FEATURE FILTERING AND SELECTION FOR DRY MATTER ESTIMATION ON PERENNIAL RYEGRASS: A CASE STUDY OF VEGETATION INDICES
Keywords: Feature Selection, Collinearity, Vegetation Indices, Biomass, Dry Matter, Pasture, Perennial Ryegrass, Machine Learning
Abstract. Vegetation indices (VIs) have been extensively employed as a feature for dry matter (DM) estimation. During the past five decades more than a hundred vegetation indices have been proposed. Inevitably, the selection of the optimal index or subset of indices is not trivial nor obvious. This study, performed on a year-round observation of perennial ryegrass (n = 900), indicates that for this response variable (i.e. kg.DM.ha−1), more than 80% of indices present a high degree of collinearity (correlation > |0.8|.) Additionally, the absence of an established workflow for feature selection and modelling is a handicap when trying to establish meaningful relations between spectral data and biophysical/biochemical features.
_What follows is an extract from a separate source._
First-principles data

crystal; space group; method; a [Å]; c-axis lattice parameter [Å]; density [g/cm³]; average nearest-neighbor distance [Å]; distance from cadmium to the closest atom in its first coordination shell [Å]; distance from Cd to its farthest first-shell neighbor [Å]
SrCdBiF; P4/nmm, no. 129; HSE06 hybrid DFT; 4.531; 9.691; 7.146; 2.778; 2.986; 3.204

Within this case study, an unsupervised and supervised filtering process is proposed to an initial dataset of 97 VIs. This research analyses the effects of the proposed filtering and feature selection process to the overall stability of final models. Consequently, this analysis provides a straightforward framework to filter and select VIs. This approach was able to provide a reduced feature set for a robust model and to quantify trade-offs between optimal models (i.e. lowest root mean square error – RMSE = 412.27 kg.DM.ha−1) and tolerable models (with a smaller number of features – 4 VIs and within 10% of the lowest RMSE.)